Marshall said in a 2012 interview with Art + Auction that “it is possible to transcend what is perceived to be the limitations of a race-conscious kind of work. It is a limitation only if you accept someone else’s foreclosure from the outside. If you plumb the depths yourself, you can exercise a good deal of creative flexibility. You are limited only by your ability to imagine possibilities.”

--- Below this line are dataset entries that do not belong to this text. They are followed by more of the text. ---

Estimated by a model fitted to DFT

a film of YCu₅(112̄1) (P6/mmm) on CaCd₂Sb₂(011̄1) (P3̄m1) was studied in ML-predicted r2SCAN+rVV10 (remark: this method failed a lab check: work of separation), where its work of separation equals 1.65 J/m^2.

Machine-learning estimates, not calculations

* α-Al2O3 (space group R-3c), Hf_Al-Sn_Al pair: ML-predicted HSE06 binding energy of the -1 complex 1.24 eV
* HfZrO4 (space group Pc), Cu substituting for Zr paired with Fe at a Zr site, an ordered alloy: ML-estimated HSE06 (remark: shallow levels aren't counted) +2/+1 level relative to the VBM 0.42 eV
* monoclinic ZrO2, As interstitial, q = +3: ML-r2SCAN migration enthalpy 3.07 eV
* wurtzite AlN, Na_Al-N_i complex: ML-estimated HSE06 defect-pair binding energy for Na_Al(0) + N_i(+2) → Na_Al–N_i(+2) 2.62 eV
* zinc-blende GaP, indium atom occupying a gallium site next to strontium on the gallium site: ML-HSE06 fixed-charge binding energy for In_Ga(0) + Sr_Ga(0) → In_Ga–Sr_Ga(0) 0.04 eV
* monoclinic HfO2, Fe at an interstitial site adjacent to a single Ni interstitial: estimated HSE06 (remark: shallow levels aren't counted) transition level above valence band (0/-1) 5.25 eV
* wurtzite ZnO, 1NN complex of Ca at a site normally held by Zn with the I-on-O substitution: ML-HSE06 (remark: shallow levels aren't counted) thermodynamic charge transition level (+2/+1) from the valence band 0.23 eV
* zinc-blende AlAs, W atom occupying an Al site beside In substituting for Al: ML-HSE06 (remark: shallow levels aren't counted) transition level above valence band (+1/0) 1.45 eV
* TiO2 (space group I41/amd), diffusing F interstitials with charge -1, anatase: ML-predicted r2SCAN long-range migration barrier 0.56 eV
* 4H-SiC, first-neighbour pair formed by the Mg-on-Si substitution and Ta substituting for C: ML-predicted HSE06 (remark: shallow levels aren't counted) transition level below conduction band (+2/+1) 2.92 eV
* beta-Si3N4, first-neighbour pair formed by Re substituting for Si and C occupying one N site: ML-predicted HSE06 (remark: shallow levels aren't counted) transition level above valence band (-1/-2) 4.98 eV
* SnO2 (space group P42/mnm), Pt migration by the interstitial mechanism, rutile, charge 0: ML-r2SCAN migration enthalpy 0.83 eV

Marshall was born in Alabama in 1955, and grew up in Watts, Los Angeles. He is a 1978 graduate of the Otis College of Art and Design and currently lives and works in Chicago. In his PBS Art21 special, Marshall says, “You can’t be born in Birmingham, Alabama, in 1955 and grow up in South Central [Los Angeles] near the Black Panthers headquarters, and not feel like you’ve got some kind of social responsibility. You can’t move to Watts in 1963 and not speak about it. That determined a lot of where my work was going to go…”

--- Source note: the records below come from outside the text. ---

Surrogate-model predictions

When CaMoO4 (001) [I41/a] deposited on HfO2 (100) [Pca21] is calculated with ML-estimated r2SCAN+rVV10, the interface separation energy is 2.2 J m⁻².
We ran ML-estimated r2SCAN+rVV10 on ScRh3 (111) [Pm-3m] deposited on PdSb2 (111) [Pa-3] and found that its interface separation energy is 2.9 J m⁻².
When BeSe (110) [F-43m] deposited on CaWO4 (001) [I41/a] is calculated with ML-estimated r2SCAN+rVV10, the interface separation energy is 0.6 J m⁻².
We ran ML-estimated r2SCAN+rVV10 on the IrO2 (110)–V (110) interface (remark: this method has passed no lab check, and failed one on pairs that react) and found that its work of interfacial separation per unit area is 5.6 J m⁻².
When P63/mmc MoTe2(0001) on Cmce LaOS(201) is calculated with ML-estimated r2SCAN+rVV10, the interface separation energy is 0.3 J m⁻².
When Cr2AlC (0001) [P63/mmc] deposited on FeNi (101) [P4/mmm] is calculated with ML-estimated r2SCAN+rVV10, the interface separation energy is 5.3 J m⁻².
We ran ML-estimated r2SCAN+rVV10 on FeNi3 (100) [Pm-3m] deposited on K2SnCl6 (100) [Fm-3m] (remark: this method failed a lab check: work of separation) and found that its interface separation energy is 0.4 J m⁻².
When the VB (101)–Ni (111) interface is calculated with ML-estimated r2SCAN+rVV10 (remark: this method has passed no lab check, and failed one on pairs that react), the work of interfacial separation per unit area is 4.4 J m⁻².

Kerry James Marshall: In the Tower was recently on view at the National Gallery of Art, Washington, DC (2013). Other recent solo exhibitions include Kerry James Marshall: Painting and Other Stuff, organized by the Museum van Hedendaagse Kunst Antwerpen, Belgium, traveling to the Kunsthal Charlottenborg, Denmark; Antoni Tapies Foundation, Barcelona and the Museo Nacional Centro de Arte Reina Sofia, Madrid.
Marshall has work in numerous public collections including the Museum of Modern Art, New York; the Whitney Museum of American Art, New York; The Studio Museum in Harlem, New York; the Metropolitan Museum of Art, New York; the Walker Art Center, Minneapolis; the National Gallery of Art, Washington, DC; Los Angeles County Museum of Art; Birmingham Museum of Art; San Francisco Museum of Modern Art; Art Institute of Chicago; Museum of Contemporary Art Chicago; and the Museum of Fine Arts, Boston. He is the recipient of several awards, grants and fellowships including the MacArthur genius grant in 1997. Kerry James Marshall will be exhibiting in this year's 2015 Venice Biennale: All the World's Futures, May 9 - November 22, 2015.